TASK DIRECTIONS: According to the text on writing an assembler below, what symbol stands for the current pointer in AT&T or gas syntax?

DOCUMENT EXTRACT:
Could you write an assembler with a smooth, backward-compatible path from raw binary (or, say, hexadecimal or octal) code up to a reasonable macro-assembler programming environment? Could it be smaller than existing assemblers? Maybe, but it's much easier to make a wrong turn and fall into the Turing tarpit.
In an assembly-language program, traditionally, you have a sequence of
operations that add bytes to the program being assembled and resolve
labels, which may result in changing bytes that have already been
assembled.  The simplest operation is something like db:
    db 0x1a                  ; clear screen
This appends the byte 0x1a at the current pointer (which I think is
called $ in traditional assembly-language syntax used by, for
example, the CP/M assembler for the Intel 8080, as in this case; or
. in AT&T or gas syntax) and advances that current pointer by one
byte.

RECORD EXCERPTS:
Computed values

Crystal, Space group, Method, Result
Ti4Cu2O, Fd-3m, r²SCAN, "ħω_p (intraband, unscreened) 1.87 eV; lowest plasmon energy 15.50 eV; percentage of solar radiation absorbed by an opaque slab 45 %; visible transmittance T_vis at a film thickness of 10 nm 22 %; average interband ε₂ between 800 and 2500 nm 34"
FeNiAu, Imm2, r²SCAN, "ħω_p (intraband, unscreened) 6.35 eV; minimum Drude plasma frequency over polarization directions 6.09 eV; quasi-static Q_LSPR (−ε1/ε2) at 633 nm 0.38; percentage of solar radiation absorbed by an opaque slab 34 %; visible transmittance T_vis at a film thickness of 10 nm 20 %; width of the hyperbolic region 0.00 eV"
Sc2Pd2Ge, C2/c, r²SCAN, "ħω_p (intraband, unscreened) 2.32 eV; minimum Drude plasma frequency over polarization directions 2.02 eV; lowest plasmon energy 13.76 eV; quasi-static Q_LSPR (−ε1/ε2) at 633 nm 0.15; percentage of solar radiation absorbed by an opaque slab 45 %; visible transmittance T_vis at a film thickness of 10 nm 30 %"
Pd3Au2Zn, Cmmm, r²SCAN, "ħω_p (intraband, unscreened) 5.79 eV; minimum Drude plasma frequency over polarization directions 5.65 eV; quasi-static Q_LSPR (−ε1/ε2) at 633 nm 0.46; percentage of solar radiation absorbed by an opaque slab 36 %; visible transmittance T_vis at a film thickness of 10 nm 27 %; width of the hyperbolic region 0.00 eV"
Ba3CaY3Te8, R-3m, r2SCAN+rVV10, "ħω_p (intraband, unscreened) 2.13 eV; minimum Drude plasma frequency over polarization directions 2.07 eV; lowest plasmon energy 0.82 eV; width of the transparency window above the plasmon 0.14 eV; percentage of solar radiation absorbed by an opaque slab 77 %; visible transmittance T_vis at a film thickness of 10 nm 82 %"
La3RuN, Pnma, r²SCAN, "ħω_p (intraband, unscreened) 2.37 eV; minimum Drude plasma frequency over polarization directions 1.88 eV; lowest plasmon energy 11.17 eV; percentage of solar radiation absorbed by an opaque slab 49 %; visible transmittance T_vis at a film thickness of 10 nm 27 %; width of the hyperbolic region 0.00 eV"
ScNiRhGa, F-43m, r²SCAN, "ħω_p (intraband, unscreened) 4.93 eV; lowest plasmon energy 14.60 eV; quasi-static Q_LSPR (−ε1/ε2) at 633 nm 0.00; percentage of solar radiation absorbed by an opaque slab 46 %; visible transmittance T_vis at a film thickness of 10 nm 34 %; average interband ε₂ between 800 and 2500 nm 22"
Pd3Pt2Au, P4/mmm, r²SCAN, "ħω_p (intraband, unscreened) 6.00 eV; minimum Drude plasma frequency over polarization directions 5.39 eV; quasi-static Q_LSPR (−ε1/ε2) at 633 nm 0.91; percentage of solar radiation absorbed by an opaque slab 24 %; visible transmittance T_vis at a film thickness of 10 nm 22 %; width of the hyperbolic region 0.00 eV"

--

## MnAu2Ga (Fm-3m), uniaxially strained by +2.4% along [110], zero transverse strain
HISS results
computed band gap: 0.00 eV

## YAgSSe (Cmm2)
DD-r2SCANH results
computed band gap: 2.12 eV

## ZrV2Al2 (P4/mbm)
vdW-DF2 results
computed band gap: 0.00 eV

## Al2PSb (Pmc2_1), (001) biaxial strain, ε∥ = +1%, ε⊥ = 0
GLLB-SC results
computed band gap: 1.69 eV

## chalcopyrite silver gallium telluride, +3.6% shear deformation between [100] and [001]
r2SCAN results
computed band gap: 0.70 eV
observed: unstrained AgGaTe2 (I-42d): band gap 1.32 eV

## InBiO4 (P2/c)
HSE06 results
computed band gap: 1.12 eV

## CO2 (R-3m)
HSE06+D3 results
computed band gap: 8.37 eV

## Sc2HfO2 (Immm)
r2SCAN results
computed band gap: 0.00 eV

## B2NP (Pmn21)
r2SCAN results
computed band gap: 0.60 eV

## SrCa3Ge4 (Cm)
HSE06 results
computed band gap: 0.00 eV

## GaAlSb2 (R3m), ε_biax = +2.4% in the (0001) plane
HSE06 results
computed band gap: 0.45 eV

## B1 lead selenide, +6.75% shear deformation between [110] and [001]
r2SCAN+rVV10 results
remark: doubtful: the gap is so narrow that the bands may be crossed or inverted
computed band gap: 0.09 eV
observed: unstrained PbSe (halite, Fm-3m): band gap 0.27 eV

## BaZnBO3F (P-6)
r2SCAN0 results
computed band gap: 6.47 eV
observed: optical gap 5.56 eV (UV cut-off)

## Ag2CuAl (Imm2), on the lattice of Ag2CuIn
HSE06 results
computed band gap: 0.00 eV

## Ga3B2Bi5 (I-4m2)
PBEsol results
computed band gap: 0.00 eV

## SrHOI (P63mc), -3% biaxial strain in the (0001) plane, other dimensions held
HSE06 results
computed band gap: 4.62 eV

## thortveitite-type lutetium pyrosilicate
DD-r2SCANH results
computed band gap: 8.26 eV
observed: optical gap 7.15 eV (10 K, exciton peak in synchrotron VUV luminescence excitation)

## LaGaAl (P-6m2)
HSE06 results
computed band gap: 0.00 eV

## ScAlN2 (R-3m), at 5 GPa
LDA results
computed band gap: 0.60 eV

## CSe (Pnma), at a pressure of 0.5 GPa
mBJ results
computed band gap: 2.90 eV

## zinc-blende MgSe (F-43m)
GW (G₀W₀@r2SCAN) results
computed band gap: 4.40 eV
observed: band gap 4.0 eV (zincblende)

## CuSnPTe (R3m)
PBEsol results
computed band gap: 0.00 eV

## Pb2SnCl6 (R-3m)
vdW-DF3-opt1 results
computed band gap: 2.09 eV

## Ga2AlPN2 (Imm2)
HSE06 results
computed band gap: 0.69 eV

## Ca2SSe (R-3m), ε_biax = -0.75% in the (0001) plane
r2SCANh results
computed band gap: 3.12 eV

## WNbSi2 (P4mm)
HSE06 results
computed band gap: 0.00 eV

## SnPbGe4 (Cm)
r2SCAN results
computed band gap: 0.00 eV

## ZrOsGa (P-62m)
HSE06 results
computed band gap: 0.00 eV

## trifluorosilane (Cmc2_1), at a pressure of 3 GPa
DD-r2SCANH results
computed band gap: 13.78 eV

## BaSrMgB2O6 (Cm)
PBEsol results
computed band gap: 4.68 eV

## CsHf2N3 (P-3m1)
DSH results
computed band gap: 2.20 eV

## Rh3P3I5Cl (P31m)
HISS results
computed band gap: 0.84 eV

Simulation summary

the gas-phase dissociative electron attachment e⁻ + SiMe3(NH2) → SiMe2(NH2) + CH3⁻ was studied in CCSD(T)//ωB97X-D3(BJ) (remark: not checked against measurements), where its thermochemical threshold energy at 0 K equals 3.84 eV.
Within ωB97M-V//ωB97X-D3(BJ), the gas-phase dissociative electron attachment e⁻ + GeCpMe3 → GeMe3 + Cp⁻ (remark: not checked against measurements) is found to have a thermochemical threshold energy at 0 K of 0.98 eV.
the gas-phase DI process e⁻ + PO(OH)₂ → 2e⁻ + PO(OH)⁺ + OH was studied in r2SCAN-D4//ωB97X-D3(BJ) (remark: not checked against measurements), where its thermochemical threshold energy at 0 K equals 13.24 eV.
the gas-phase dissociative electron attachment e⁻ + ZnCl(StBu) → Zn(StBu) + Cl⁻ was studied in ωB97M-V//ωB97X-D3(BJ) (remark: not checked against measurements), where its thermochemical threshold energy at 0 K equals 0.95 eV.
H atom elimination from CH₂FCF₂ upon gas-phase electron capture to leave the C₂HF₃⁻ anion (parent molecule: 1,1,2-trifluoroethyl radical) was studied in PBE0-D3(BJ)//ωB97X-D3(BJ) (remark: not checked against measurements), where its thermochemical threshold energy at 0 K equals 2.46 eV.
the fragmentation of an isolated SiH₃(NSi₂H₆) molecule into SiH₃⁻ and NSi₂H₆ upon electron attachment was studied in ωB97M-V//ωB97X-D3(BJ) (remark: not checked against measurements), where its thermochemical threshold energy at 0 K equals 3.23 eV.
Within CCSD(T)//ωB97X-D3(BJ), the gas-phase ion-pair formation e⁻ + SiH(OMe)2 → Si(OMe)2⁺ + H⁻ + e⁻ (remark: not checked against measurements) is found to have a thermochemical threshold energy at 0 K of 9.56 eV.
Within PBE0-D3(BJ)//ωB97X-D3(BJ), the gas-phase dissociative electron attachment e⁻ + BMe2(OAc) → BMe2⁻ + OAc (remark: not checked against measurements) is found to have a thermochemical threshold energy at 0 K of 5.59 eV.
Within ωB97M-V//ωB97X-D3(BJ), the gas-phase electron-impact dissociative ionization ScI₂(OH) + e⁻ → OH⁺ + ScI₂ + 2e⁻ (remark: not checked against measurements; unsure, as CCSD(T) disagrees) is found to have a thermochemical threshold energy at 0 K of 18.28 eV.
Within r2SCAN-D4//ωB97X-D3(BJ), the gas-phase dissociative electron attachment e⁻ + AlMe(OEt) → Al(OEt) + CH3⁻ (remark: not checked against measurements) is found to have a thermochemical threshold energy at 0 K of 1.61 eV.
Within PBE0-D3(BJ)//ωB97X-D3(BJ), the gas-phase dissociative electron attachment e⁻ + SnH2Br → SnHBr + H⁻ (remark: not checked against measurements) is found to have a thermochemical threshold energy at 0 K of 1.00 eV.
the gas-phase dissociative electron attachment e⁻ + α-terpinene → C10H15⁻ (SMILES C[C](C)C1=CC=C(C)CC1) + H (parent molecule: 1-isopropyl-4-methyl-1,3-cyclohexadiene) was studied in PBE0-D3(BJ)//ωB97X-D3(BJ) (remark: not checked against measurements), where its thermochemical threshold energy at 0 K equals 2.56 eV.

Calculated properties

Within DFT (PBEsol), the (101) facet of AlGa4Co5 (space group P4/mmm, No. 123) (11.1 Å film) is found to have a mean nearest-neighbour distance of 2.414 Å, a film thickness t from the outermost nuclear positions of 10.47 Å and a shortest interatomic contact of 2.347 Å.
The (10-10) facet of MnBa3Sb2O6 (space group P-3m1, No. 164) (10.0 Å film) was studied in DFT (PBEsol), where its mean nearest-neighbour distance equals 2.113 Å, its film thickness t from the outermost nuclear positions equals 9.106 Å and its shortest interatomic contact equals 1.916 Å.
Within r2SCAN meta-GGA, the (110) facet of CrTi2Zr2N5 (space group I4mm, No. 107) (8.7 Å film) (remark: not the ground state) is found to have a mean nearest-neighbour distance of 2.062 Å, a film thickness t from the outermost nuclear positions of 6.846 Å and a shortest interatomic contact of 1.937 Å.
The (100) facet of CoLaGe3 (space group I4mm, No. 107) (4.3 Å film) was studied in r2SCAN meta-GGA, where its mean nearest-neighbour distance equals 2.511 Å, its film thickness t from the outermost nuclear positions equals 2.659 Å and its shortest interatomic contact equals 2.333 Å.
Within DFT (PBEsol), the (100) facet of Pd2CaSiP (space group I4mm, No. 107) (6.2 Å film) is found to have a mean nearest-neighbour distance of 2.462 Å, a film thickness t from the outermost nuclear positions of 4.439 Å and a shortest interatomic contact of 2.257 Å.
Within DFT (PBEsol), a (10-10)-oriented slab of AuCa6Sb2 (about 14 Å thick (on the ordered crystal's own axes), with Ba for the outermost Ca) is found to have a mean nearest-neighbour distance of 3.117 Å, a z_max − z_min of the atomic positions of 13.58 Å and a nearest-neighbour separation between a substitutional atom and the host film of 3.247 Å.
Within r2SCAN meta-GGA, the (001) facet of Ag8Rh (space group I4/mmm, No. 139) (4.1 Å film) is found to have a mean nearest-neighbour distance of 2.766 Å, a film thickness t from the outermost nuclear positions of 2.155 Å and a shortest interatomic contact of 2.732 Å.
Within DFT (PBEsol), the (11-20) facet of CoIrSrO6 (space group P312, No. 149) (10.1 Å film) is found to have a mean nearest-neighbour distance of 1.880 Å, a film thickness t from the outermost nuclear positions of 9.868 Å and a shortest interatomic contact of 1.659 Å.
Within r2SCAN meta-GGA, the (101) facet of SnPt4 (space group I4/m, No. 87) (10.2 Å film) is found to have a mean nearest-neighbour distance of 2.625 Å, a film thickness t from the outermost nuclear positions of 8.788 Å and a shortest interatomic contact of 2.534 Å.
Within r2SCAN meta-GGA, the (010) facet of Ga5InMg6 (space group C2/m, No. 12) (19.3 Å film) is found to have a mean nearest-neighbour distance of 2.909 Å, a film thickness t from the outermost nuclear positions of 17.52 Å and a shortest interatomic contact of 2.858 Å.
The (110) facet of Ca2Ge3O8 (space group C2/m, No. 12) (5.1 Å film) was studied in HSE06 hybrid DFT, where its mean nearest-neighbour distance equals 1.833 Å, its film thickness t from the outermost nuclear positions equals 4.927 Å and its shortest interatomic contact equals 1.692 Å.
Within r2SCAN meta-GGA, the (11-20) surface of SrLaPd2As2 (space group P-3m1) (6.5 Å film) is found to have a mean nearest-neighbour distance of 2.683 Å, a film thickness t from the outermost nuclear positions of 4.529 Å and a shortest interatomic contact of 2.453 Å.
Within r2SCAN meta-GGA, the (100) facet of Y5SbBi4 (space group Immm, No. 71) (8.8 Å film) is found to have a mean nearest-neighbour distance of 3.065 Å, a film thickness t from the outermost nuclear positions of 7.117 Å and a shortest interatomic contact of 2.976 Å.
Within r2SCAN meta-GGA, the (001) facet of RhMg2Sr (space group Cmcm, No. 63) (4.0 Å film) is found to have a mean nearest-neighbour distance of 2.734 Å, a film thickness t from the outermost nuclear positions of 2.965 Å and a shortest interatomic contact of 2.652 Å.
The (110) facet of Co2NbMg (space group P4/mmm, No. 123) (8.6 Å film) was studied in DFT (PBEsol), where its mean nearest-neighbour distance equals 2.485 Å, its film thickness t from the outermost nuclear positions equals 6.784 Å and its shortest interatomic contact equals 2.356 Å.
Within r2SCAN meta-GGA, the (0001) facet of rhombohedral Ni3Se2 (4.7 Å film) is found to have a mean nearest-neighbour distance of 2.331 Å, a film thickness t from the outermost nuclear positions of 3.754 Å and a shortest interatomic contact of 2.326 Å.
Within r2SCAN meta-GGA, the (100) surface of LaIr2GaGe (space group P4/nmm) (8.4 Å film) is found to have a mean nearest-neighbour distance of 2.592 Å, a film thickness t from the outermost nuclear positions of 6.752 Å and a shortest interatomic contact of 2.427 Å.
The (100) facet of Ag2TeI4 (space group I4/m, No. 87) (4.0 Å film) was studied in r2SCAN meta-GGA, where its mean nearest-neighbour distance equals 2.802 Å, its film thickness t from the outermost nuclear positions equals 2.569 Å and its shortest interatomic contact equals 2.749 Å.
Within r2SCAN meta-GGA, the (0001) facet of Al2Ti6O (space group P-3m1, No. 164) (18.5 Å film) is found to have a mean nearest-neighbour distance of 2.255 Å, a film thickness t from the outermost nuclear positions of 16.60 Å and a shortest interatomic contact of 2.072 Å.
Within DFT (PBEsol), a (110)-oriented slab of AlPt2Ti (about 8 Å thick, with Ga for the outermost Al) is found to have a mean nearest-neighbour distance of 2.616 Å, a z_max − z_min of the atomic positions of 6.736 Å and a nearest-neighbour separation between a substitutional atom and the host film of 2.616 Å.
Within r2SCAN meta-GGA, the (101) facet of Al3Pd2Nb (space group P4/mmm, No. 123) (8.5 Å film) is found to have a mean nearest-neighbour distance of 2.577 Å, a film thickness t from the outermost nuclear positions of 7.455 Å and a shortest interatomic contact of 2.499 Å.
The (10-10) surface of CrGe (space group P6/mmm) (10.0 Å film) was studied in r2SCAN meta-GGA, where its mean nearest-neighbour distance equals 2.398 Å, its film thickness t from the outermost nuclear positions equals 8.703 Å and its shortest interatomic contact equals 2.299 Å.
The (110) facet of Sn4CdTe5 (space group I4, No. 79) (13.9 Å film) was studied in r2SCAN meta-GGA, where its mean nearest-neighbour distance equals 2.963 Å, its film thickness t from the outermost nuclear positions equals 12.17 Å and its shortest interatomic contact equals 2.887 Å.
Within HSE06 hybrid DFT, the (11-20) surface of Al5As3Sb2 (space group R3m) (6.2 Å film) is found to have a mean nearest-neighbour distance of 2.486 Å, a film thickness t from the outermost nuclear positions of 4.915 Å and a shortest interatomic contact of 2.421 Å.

RESULT: A period (.)